A Luta Continua: LGBTI Rights in Timor-Leste

Timor-Leste is seen as a bright spot when it comes to LGBTI rights in Southeast Asia, but many challenges remain.

A Luta Continua: LGBTI Rights in Timor-Leste
Credit: Bardia Rahmani

DILI, TIMOR-LESTE – “This day means freedom,” says Domingos Gonsalves Barros as he waves a rainbow flag high above his head. “We can finally express ourselves without feeling intimidated by those people who bully us.”

Barros, a gay university student, is one of the 1,500 people who took part in Timor-Leste’s second-ever LGBTI Pride parade on July 20, 2018. Led by a transgender marching band and featuring modern dance performances, prayer groups, and stirring renditions of traditional Timorese resistance songs, the parade traced a colorful path through the capital city of Dili, a celebration of the lesbian, gay, bisexual, transgender, and intersex (LGBTI) community.

“Visibility is important,” says Natalino Guterres, the slight, 28-year-old activist who orchestrated the event, as well as Timor-Leste’s first Pride parade in 2017. “Many LGBTI get bullied, threatened, harassed, so it’s meaningful for them to go out on the street and feel safe, proud to be themselves.”

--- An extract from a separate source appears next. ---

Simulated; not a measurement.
{"formula": "YbAgGe", "space_group": "P-62m", "property": "the elastic constants, and the bulk, shear and Young's moduli", "method": {"name": "small strains, starting from the crystal as relaxed in revPBE", "program": "our DFT code", "run_in": "revPBE", "as_run": ["Our DFT code strained the relaxed crystal, in revPBE."], "in_general": "The cell is strained slightly along each independent direction, its atoms are relaxed, and the elastic constants are read from the stresses, in the ground state's own method and magnetic order. The moduli are Hill's means for a dense polycrystal at 0 K. They say how a perfect crystal gives at first, and nothing of when it yields or breaks. Our DFT code, VASP or ABINIT gives the forces and stresses, and our own scripts fit the constants to them. Outside our DFT code they also relax the atoms, and they correct VASP's stress for its cutoff."}, "notes": ["Our DFT code strained the relaxed crystal, in revPBE."], "values": {"bulk_modulus_in_GPa": 60, "shear_modulus_in_GPa": 29, "Young's_modulus_in_GPa": 75}, "structure": {"cell": {"a": 7.249, "c": 4.311}, "sites": [["Yb", "3f", 0.4208, 0, 0], ["Ag", "3g", 0.7533, 0, 0.5], ["Ge", "1a", 0, 0, 0], ["Ge", "2d", "1/3", "2/3", 0.5]], "relaxed_in": "revPBE", "starting_structure": "a measured one from the Crystallography Open Database"}, "notes_on_the_results": {"notes": ["Elastic constants in GPa (atoms relaxed under strains of about 2%, x along a and y in the plane of a and b): C₁₁ = 90.5, C₁₂ = 37.5, C₁₃ = 50.7, C₃₃ = 84.2, C₄₄ = 43.9.", "A polycrystal, by Hill's mean: bulk modulus 60.3 GPa, shear modulus 29.1 GPa, Young's modulus 75.3 GPa, Poisson's ratio 0.29."]}, "run_times": {"this_calculation": ["Our DFT code, revPBE relaxation in a fixed cell for the elastic constants, 4 runs (9 atoms, 1,600 k-points): from 91 s (3 steps) to 12 min (4 steps) on 16 vCPUs (Intel Xeon), summing to 21 min."]}}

“And on the other side, for them to wear dresses, makeup, wigs – it was probably shocking for some people,” he says. “But I think it’s good; it’s the start of a conversation that isn’t happening in this country.”

Timor-Leste has attracted international attention in recent years for its increasingly vocal LGBTI community. The half-island nation is considered a bright spot when it comes to LGBTI rights in Southeast Asia, compared to recent crackdowns against such individuals in Indonesia and Malaysia.

Timor-Leste’s reputation as a leader on LGBTI issues is perhaps surprising given the country’s religious makeup and recent troubled history. The country, which was a Portuguese colony until 1975, remains one of the most Catholic countries in the world. Ninety-seven percent of Timorese describe themselves as Catholic. Timor-Leste gained de facto independence in 2002 after a bloody decades-long struggle against its Indonesian occupiers, only to collapse into a quasi-civil war between 2006 and 2008.

Nevertheless, Bella Galhos, a former independence activist who, along with Guterres, has become a symbol of the nascent LGBTI movement, cautions against accepting at face value the international community’s designation of Timor-Leste as a safe haven.

“Let’s not dramatize the situation,” she says flatly. “We are still struggling.”